I thought this was an interesting Church. Building in the round is more expensive, which is why we don't see a lot of round buildings. The details on this building also make it look like a chunky doily. It's definitely not delicate, but interesting nonetheless.
These are all the faces around the back of Trinity Church. I'm wondering if they are modeled after faces on gothic era churches. Are they saints or are they are modeled after people around New York in the 1800's?
Trinity Church is the oldest church in Manhattan. This of course was not the first church building the congregation worshiped in because the church was founded in 1697, and this building was dedicated in the spring of 1846.
The cemetery is so old that most of the grave stones are worn away so they are unreadable or even broken.
The second picture reminds me of the drip sand castles I used to build on the beach. I never realized I was building a historic style sand castle when I was little.
It's an interesting hotel and it really speaks of a time when travel took longer, so this is really an "old money" resort for people from New York City before flights to Europe were easily accessible. The hiking, nature, and gardens really are the highlights, but the Mountain House is very nice too. Here you have the area by the water that looks like a log cabin and the rest of the hotel looks like the Victorian Castle that it is, with two distinct sides. The right side of the resort looks older and the left looks like it was built later.
This building has neo-classical elements paired with the chunkiness of baroque forms and the harsh shapes and angles of elements that are american-art-deco-turned-social-realism. It is definitely one of the ugliest buildings I have seen. It's so ecclectic that it doesn't go with itself. There are cool bear faces on the side, but I didn't get a good picture of them, so I'll have to go back.
This is the public library of Winchester. The ecclectic neo-classicism has Corinthian columns on the front of the building and Ionic columns on the sides. The figures are well-proportioned and light, so they do not look like they were fashioned in a social realistic style, but they seem to have a bit of the American social realism message with the tools and the sphynx.
Where I live there is only ironwork (aka bars) on lower windows to keep thiefs and angry exes out. With this as my reference point I have no idea why they would only have ironwork on the upper windows, but it's an interesting design. I know there is probably some history behind it, or maybe it just looks nice, which is why I found it.
I love buildings with history, which is why I love the look of the old bricks and the Iron work on the windows of this building.
Low key signage on the original Starbucks Store...
...neon and blackboard signs in the store, and...
...the plaque to signify that it is the original Starbucks.

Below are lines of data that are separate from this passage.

First-principles data

HSE gives GeSiAs2 (space group Cm) (carriers: holes) a hole mass in HSE06, in the lightest direction of 0.22 mₑ, a hole mass in HSE06, in the heaviest direction of 12.19 mₑ, an assured density-of-states mass of the holes in HSE06 of 1.47 mₑ, a complexity factor of the holes in HSE06 of 6.1, an assured complexity factor of the holes in HSE06 of 5.4 and a least vertical distance from the holes' band to the next, near its edge, in HSE06 of 0.37 eV.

triclinic Ba2LaO6Ru in P-1 / SevenNet-l3i5+D3(BJ) (machine-learned potential) (remark: not the ground state) / volume per atom 15.8 A^3/atom; vs experiment: volume 15.59 Å³/atom (diffraction)
InGa6As5Sb2 in Imm2 / PBEsol / volume per atom 25.0 A^3/atom
orthorhombic MgO4S in Cmcm / PET-OMAD-S (machine-learned potential) / volume per atom 11.1 A^3/atom; vs experiment: volume 11.03 Å³/atom (300 K, diffraction)
orthorhombic BaO3Zn2 in Immm / PBEsol / volume per atom 13.1 A^3/atom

amorphous InGaZnO$_{4}$ quenched at 270 K/ps, O atom (bonded to 2 Ga and 1 Zn; 3.56 Å from the defect) at interstitial H (charge -1; as H on metal; nearest metals Zn at 1.7 Å, In at 1.9 Å, Zn at 2.6 Å, Ga at 2.8 Å and Ga at 3.0 Å) by HSE06 on r2SCAN geometries (remark: such values missed their lab check; a learned potential made the glass; usually not the lowest form at this charge) -> ¹⁷O quadrupolar coupling constant C_Q 6.09 MHz
In-Ga-Zn oxide (amorphous, 2:2:1 metal atomic ratio), O atom (bonded to 2 In and 1 Ga; 2.99 Å from the defect) at interstitial H (charge -1; as H on metal; nearest metals Ga at 1.8 Å, In at 1.9 Å, Ga at 2.8 Å, In at 3.1 Å and In at 3.3 Å) by LAK on r2SCAN geometries (remark: such values missed their lab check; a learned potential made the glass; usually not the lowest form at this charge) -> ¹⁷O quadrupolar coupling constant C_Q 4.46 MHz
In-Ga-Zn oxide (amorphous, 2:1:1 metal atomic ratio), O atom (bonded to 2 In and 1 Ga at 1.85 to 2.14 Å), quenched structure 3, no defects by HSE06 on r2SCAN geometries (remark: such values missed their lab check; a learned potential made the glass) -> ¹⁷O quadrupolar coupling constant C_Q 4.51 MHz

r2SCAN+rVV10 run on BiPaS₃ in P2₁/m finished: volume per atom = 24.6 Å³ per atom
r2SCAN run on LaHfCu10 in Pmmm finished: bandwidth of hyperbolic dispersion = 0.00 eV, interband ε2 averaged over 800–2500 nm = 43
r2SCAN shifted to the HSE06 gap run on BBe₂HO₄ in Pbca finished: long-wavelength index of refraction = 1.57, electronic contribution to the dielectric constant = 2.47, real part of the complex refractive index at 589 nm = 1.58, long-wavelength refractive-index anisotropy = 0.055, double refraction for 589 nm light = 0.057, Abbe number = 93; vs measured: refractive index = 1.591 (hambergite, at 589 nm, single tabulated index), size of the birefringence = 0.072 (hambergite, single crystal, at 589 nm)
r2SCAN run on Fe₂ScV in P4/mmm finished: absolute value of eQV_zz/h at the vanadium nucleus = 0.098 MHz, max. NQR freq. (V) = 0.021 MHz, principal component of the electric field gradient at the iron site = -0.26 ×10²¹ V/m², (Vxx − Vyy)/Vzz at the Fe site = 0.00
r2SCAN run on Er₂Ge₄Nb₃ in Pnma finished: volume per atom = 18.6 Å³ per atom
r2SCAN run on La3InGa2 in P4/mmm finished: compression modulus = 54 GPa
r2SCAN+rVV10 run on BaIn4I6 in Cm finished: occupied I 5p band center relative to the valence band maximum = -2.49 eV
r2SCAN run on Au₂La₃Si₄Zn₂ in Immm finished: unscreened Drude plasma frequency ħω_p = 2.91 eV, lowest unscreened intraband plasma energy over electric-field directions = 1.96 eV, first (lowest) plasmon energy = 13.83 eV, solar absorptance of an opaque sample = 49 %, luminous transmittance T_lum for a 10 nm thin film = 22 %, bandwidth of hyperbolic dispersion = 0.00 eV
GW (G0W0 from r2SCAN) run on F₂Ge in Pnma finished: calculated lowest direct bandgap = 7.21 eV, spectral weight of the quasiparticle peak at the VBM = 0.81, Z factor at the conduction band edge = 0.83, calculated band gap with SOC = 6.94 eV, calculated smallest direct gap including spin–orbit coupling (SOC) = 7.21 eV
r2SCAN run on Th2C3 in I-43d finished: free-carrier plasma frequency = 2.22 eV, rms band velocity at the Fermi level = 2.84 ×10⁵ m/s, product of electrical resistivity ρ and carrier mean free path λ = 31.3 ×10⁻¹⁶ Ω m²
r2SCAN run on B₆HfTi₂ in P6/mmm finished: absolute value of eQV_zz/h at the titanium nucleus = 14.6 MHz, max. NQR freq. (Ti) = 3.12 MHz, principal component of the electric field gradient at the boron site = -0.32 ×10²¹ V/m², (Vxx − Vyy)/Vzz at the B site = 0.54, absolute value of eQV_zz/h at the boron nucleus = 0.312 MHz, max. NQR freq. (B) = 0.164 MHz
r2SCAN+rVV10 run on AgF₂O₆S₂ in P1̄ finished: minimum sulfur–oxygen bond distance d_min = 1.43 Å, minimum sulfur–fluorine bond distance d_min = 1.56 Å, minimum silver–oxygen bond distance d_min = 2.16 Å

First-principles data

* monoclinic HgPbAg2Se3S in Cm, no. 8, (11-2) face: r2SCAN+rVV10 surface energy γ 0.4 J/m^2
* Ga5Lu3O12 garnet, (100) face: DFT-r2SCAN (remark: may be polar) surface energy γ 2.1 J/m^2
* Zn11Pb in I41/amd: DFT-r2SCAN crystal density 8.02 g/cc, energy relative to competing phases 26 meV atom⁻¹, atomization energy per atom 1.55 eV per atom, electronic DOS g(EF) 0.21 per eV per atom
* tetragonal AlZn2Hf in P4/mmm, no. 123, (110) face: DFT-r2SCAN electron work function 4.2 eV
* triclinic Cr7InCa8F40 in P-1, no. 2: r2SCAN+U cell volume per atom 14 Å³/atom
* rhombohedral MoIn6O12 in R-3, no. 148, O(i): the study of a defect (r2SCAN, against HSE06's band edges) formation energy of the defect with the Fermi level at mid-gap, under growth conditions that favour it 2.55 eV, ΔEf of the interstitial (EF at mid-gap, μ of the pure element) 1.45 eV
* tetragonal SnPaSb in I4/mmm, no. 139, (001) face: RPBE H adsorption energy (RPBE) 0.36 eV
* rhombohedral Pb3As2 in R-3m, no. 166, compare: elements: DFT (LDA) LDA equilibrium volume 27.21 Å³/atom, LDA formation energy -0.015 eV per atom
* La2Pd3Ga2 in Cmcm: DFT-r2SCAN elastic shear modulus 16 GPa, Young's modulus (Y) 45 GPa
* tetragonal Ni5Co5Fe2 in P4/mmm, no. 123: DFT-r2SCAN crystal density 8.95 g/cc, energy relative to competing phases 25 meV atom⁻¹, atomization energy per atom 4.75 eV per atom, electronic DOS g(EF) 0.64 per eV per atom
* cubic Al4SbAs3 in P-43m, no. 215: HSE06 with spin-orbit coupling where it matters, at 300 K density of states effective mass of holes calculated with the HSE06 hybrid functional 0.78 m₀
* monoclinic Nb6C5 in C2/m, (131) surface: the study of adsorption in BEEF-vdW (on RPBE's structures) BEEF-vdW ensemble uncertainty in the H adsorption energy 0.09 eV
* triclinic Nb5Ta4Ti2 in P-1, no. 2, (03-1) face: DFT-r2SCAN surface energy γ 2.3 J/m^2
* olivine-type CoLiAsO4: r2SCAN+rVV10 cell volume per atom 11 Å³/atom
* orthorhombic PbBaO3 in Pnma, no. 62: DFT-HSE06 theoretical band-gap energy 2.7 eV
* anilite (Cu7S4): DFT-r2SCAN magnetic moment 0.0 Bohr magnetons per atom
* tetragonal Hf3GeO8 in I-42m, no. 121, (001) face, against: GaAs: band alignment in G0W0 (on r2SCAN's bands) G0W0 conduction band offset relative to GaAs 1.90 eV, Ev(GaAs) − Ev at the G0W0 level 3.54 eV, lower of the electron and hole barriers from GaAs (G0W0) 1.90 eV
* hexagonal Ta3Bi2S6 in P6_3/mcm, no. 193: DFT-r2SCAN crystal density 7.68 g/cc, energy relative to competing phases -38 meV atom⁻¹, atomization energy per atom 5.22 eV per atom, electronic DOS g(EF) 0.30 per eV per atom
* Ge32TeSe31 in Pm-3m: DFT-r2SCAN crystal density 5.69 g/cc, energy relative to competing phases 101 meV atom⁻¹, atomization energy per atom 3.33 eV per atom
* NbTcBe4 in F-43m: DFT-r2SCAN ΔHf -0.4 eV per atom
* Tb3Pt4Ga4 in Immm, neutral Tb vacancy, Tb-rich: DFT-r2SCAN defect formation energy 3.3 eV
* orthorhombic GaSc2As in Cmcm, no. 63, (111) face: DFT-r2SCAN (remark: on (111), next to Sc) H2 dissociation barrier relative to the adsorbed molecule at the r2SCAN level 0.27 eV, r2SCAN TS energy for H2 dissociation relative to the gas-phase molecule and clean surface -0.01 eV
* monoclinic VCu2O5 in P2_1/c, no. 14: r2SCAN+U+rVV10 magnetic moment 0.0 Bohr magnetons per atom
* monoclinic Dy5SiS5 in Cm, no. 8: DFT-r2SCAN compression modulus 72 GPa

With HSE06, we obtain for Al on Si's site with added H near the interface of nitrided SiO2 on the polar faces of 4H-SiC (3.1 Å into the 4H-SiC from interface 1, the Si face, (0001), of 4H-SiC against nitrided SiO2) (remark: one site in one model) a net spin magnetic moment in charge state 0 of 0.00 μ_B.
With HSE06, we obtain for free-standing MoSi₂N₄ monolayer with Re at the Mo site (remark: a carrier spreads over the cell; such sites, shapes and spins missed their lab check) a N_↑ − N_↓ (q = 0) of 1 μ_B, a shortest Re–N bond length, charge state 0 of 2.05 Å and a QB(Re) at q = 0 of 1.72 e.
With HSE06, we obtain for a Ga vacancy with added H near the interface of amorphous SiO2 on amorphous InGaZnO4 (2.6 Å into the amorphous InGaZnO4 from interface 1) (remark: one site in one model) a net spin magnetic moment in charge state +2 of 0.00 μ_B, a d_min of the H atom (bond to O, q = +2) of 0.970 Å and an intrinsic atomic orbital (IAO) partial charge of H in charge state +2 of 0.39 e.
With HSE06, we obtain for an O vacancy with added S near the interface of amorphous Al2O3 on amorphous InGa3Zn2O8 (0.3 Å into the amorphous InGa3Zn2O8 from interface 1) (remark: one site in one model) a net spin magnetic moment in charge state +4 of 0.00 μ_B, a d_min of the S atom (bond to O, q = +4) of 1.533 Å and an intrinsic atomic orbital (IAO) partial charge of S in charge state +4 of 1.02 e.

Computed values

DFT (r2SCAN) predicts that an Li atom dissolved interstitially in amorphous Zr₂Al₂O₇ (q = +1, ensemble mean over amorphous models, lowest-energy site in each) (remark: this method missed its lab check; a learned potential made the glass) has a distance from Li to its nearest neighbor of 1.89 Å. DFT (r2SCAN) predicts that a single Li interstitial in a-C:H with 36% H content (q = 0, ensemble mean over amorphous models, lowest-energy site in each) (remark: this method missed its lab check; the glass is a bond-switching model; charge or spin leaves the guest in some cells) has a distance from Li to its nearest neighbor of 2.06 Å. DFT (r2SCAN) predicts that an Li atom dissolved interstitially in amorphous LaAlO₃ (q = +1, ensemble mean over amorphous models, lowest-energy site in each) (remark: this method missed its lab check; a learned potential made the glass) has a distance from Li to its nearest neighbor of 1.84 Å. DFT (r2SCAN) predicts that 90° Shockley partial dislocation with an Li interstitial in cubic germanium (Ge) [Fd3̄m] (Burgers vector 1/6⟨112⟩, line along ⟨110⟩, glide plane (111), core structure: glide set, with the double-period reconstruction, one defect per 16.1 Å of line) has a d_min(Li–X) in bulk, X = any neighboring atom, charge state +1 of 2.54 Å and a Lowdin charge of Li, bulk defect in charge state +1 of 0.75 e. DFT (r2SCAN) predicts that one additional Li atom in an sp²-bonded amorphous BN network (q = +1, ensemble mean over amorphous models, lowest-energy site in each) (remark: this method missed its lab check; the glass is a bond-switching model) has a distance from Li to its nearest neighbor of 2.00 Å. DFT (r2SCAN) predicts that an Li atom dissolved interstitially in amorphous TiO₂ (q = +1, ensemble mean over amorphous models, lowest-energy site in each) (remark: this method missed its lab check; a learned potential made the glass) has a distance from Li to its nearest neighbor of 2.00 Å.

Calculated properties

* PrRhGe3 (I4mm): r²SCAN volume per atom 19.6 Å³/atom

Computed values

NbInCN (P-6m2, No. 187) | rVV10 | density of states within about 0.2 eV of the Fermi energy: 0.606 states/eV per atom
Mo4W5 (I4/mmm, No. 139), uniaxially strained by +4.5% along [110] | MS1 | density of states within about 0.2 eV of the Fermi energy: 0.496 states/eV per atom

First-principles data

According to PBEsol, a single Ru adatom on Mo(110) with W in a quarter of its top layer (remark: not checked against measurements; the added element's arrangement is assumed) has a hopping diffusion barrier in the easiest direction of 0.888 eV. According to r2SCAN+rVV10, a Sn adatom on Co(0001) (remark: this method missed its lab check on barriers) has a hopping diffusion barrier in the easiest direction of 0.098 eV. At the r2SCAN+rVV10 level, an Al adatom on W(110) (remark: this method missed its lab check on barriers) shows a hopping diffusion barrier in the easiest direction of 0.598 eV. At the r2SCAN+rVV10 level, a Si adatom on Ru(0001) (remark: this method missed its lab check on barriers) shows a hopping diffusion barrier in the easiest direction of 0.377 eV.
DFT results

Crystal, Case, Method, Remark, Core-level In 3d binding-energy shift (relative to its element's mean in the defect-free film) [eV]
a-InGaZnO4 (cooling rate 3 K/ps), "In atom (neighbours O at 2.08, 2.22, 2.29, 2.38 and 2.39 Å; H at 1.79 Å; nearest metal Ga at 3.02 Å; 1.79 Å from the defect) at interstitial H (charge -1; as H on metal; nearest metals In at 1.8 Å, Ga at 2.1 Å, Ga at 2.6 Å, Ga at 2.8 Å and Ga at 2.8 Å)", r²SCAN ΔSCF, "not checked against measurements; a learned potential made the glass; usually not the lowest form at this charge; includes a lasting rearrangement of the glass; without the cell's charged background, about 0.2 eV higher per unit of positive charge", 0.04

Simulation summary

formula  case  theory  remark  quadrupole coupling C_Q of ¹⁷O [MHz]
amorphous InGaZnO4 (cooled at 3 K/ps)  O atom (bonded to 2 In, 1 Ga and 1 Zn; 3.19 Å from the defect) at interstitial H (charge +1; as a hydroxyl; nearest metals Zn at 2.3 Å, Ga at 2.4 Å, Zn at 2.4 Å, In at 2.6 Å and Zn at 2.7 Å)  HSE06 on r2SCAN geometries  such values missed their lab check; a learned potential made the glass  -3.06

β-LiPb (Pm-3m) | r2SCAN+rVV10, harmonic | lowest optical phonon at Γ (negative if imaginary) by r2SCAN 253 cm⁻¹ | highest phonon at Γ without the LO shift by r2SCAN 253 cm⁻¹ | lowest phonon among the waves that double the cell (negative if imaginary) by r2SCAN -31 cm⁻¹ | most imaginary phonon (negative, or 0 if there is none) by r2SCAN -31 cm⁻¹ | top of the phonon spectrum by r2SCAN 271 cm⁻¹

Computed values

1. 2H-WSe2 [P6_3/mmc], vacancy on the selenium sublattice, 2H polytype, at the measured lattice, charge 0, atom: W with 5 Se at 2.49 to 2.53 Å, 2.5 Å from the defect: r2SCAN ΔSCF (remark: such values missed their lab check, which had only other elements) W 4f core-level shift (CLS) referenced to the ideal bulk crystal 0.00 eV, initial-state term of ΔEB(W 4f) (defective minus perfect crystal) 0.04 eV, final-state relaxation contribution to the W 4f BE shift from the perfect-lattice value -0.04 eV
2. amorphous HfO2 on monolayer WSe2, W atom (bonded to 5 Se at 2.49 to 2.53 Å and 2 W at 3.09 to 3.11 Å; 2.5 Å from the defect's centre; 3.1 Å into the monolayer WSe2 from the interface) at a Se vacancy (charge 0; 1.6 Å into the monolayer WSe2 from the interface) in a stack: r2SCAN ΔSCF on HSE06+D3(BJ) geometries (remark: atoms' shifts narrowly missed their lab check; one small model of the interface) core-level W 4f binding-energy shift (relative to the mean line inside the monolayer WSe2 without the defect) 0.08 eV
3. o-phase Hf0.5Zr0.5O2 with W(001) top and bottom electrodes and 6.0 added O per nm², W atom (bonded to 1 H at 1.97 Å, 2 O at 2.00 to 2.60 Å and 6 W at 2.68 to 3.29 Å; bonded to the added H; in the electrode's outer plane that the polarization points towards) at H on O's site (1.1 Å outside the electrode's outer plane that the polarization points towards) in a stack: PBEsol ΔSCF on r2SCAN geometries (remark: atoms' shifts narrowly missed their lab check; one small model of the interface; the stack has a lower, rebuilt form; includes a wider rearrangement of the stack) W 4f BE shift vs. the same atom without the defect 0.03 eV, initial-state W 4f binding energy shift relative to the same atom in the defect-free structure 0.01 eV, core-hole screening contribution to the W 4f shift with respect to the same atom in the absence of the defect 0.02 eV
4. 2H-WS2, sulfur–tungsten divacancy, 2H polytype, at the measured lattice, charge 0, atom: W with 5 S at 2.28 to 2.42 Å, 2.3 Å from the defect: r2SCAN ΔSCF (remark: such values missed their lab check, which had only other elements; less sure, as charge may have moved towards the hole) W 4f core-level shift (CLS) referenced to the ideal bulk crystal 0.09 eV, final-state relaxation contribution to the W 4f BE shift from the perfect-lattice value -0.15 eV
5. cubic In2O3, pair made of a tungsten-for-indium substitution and interstitial oxygen, charge +1, on the In site with 6 O at 2.13 to 2.23 Å, atom: W with 7 O at 1.84 to 2.30 Å, part of the defect: r2SCAN ΔSCF (remark: such values missed their lab check, which had only other elements) W 4f core-level shift with respect to W_In in the +3 charge state -0.89 eV, initial-state term of ΔEB(W 4f) (reference: W on the In site, defect charge +3) -0.86 eV, W 4f XPS shift due to final-state effects (referenced to tungsten substituting for indium in the +3 charge state) -0.03 eV
6. InGaZnO4 [P2/m], W on In's site next to a vacancy of In, Ga and Zn ordered in rows, charge 0, on the In site with 6 O at 2.15 to 2.21 Å and the In site with 6 O at 2.17 to 2.23 Å, atom: W with 6 O at 1.83 to 2.17 Å, part of the defect: PBEsol ΔSCF on r2SCAN geometries (remark: such values missed their lab check, which had only other elements; less sure, as charge may have moved towards the hole) W 4f core-level shift with respect to W_Ga in the +3 charge state -1.15 eV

I am not a huge Starbucks fan, so this was not really a pilgrimage for me. It did make me appreciate Starbucks more when I saw their original logo. It seemed a lot more local and fun than their current one, which has been neutered for corporate worldwide marketability. It was also a fun visit becuase the people who took the orders threw the cups across the counter to the baristas who were catching them one handed. The entertainment was a necessity though because we had to stand in line quite a while in the tiny store crammed in with a lot of people.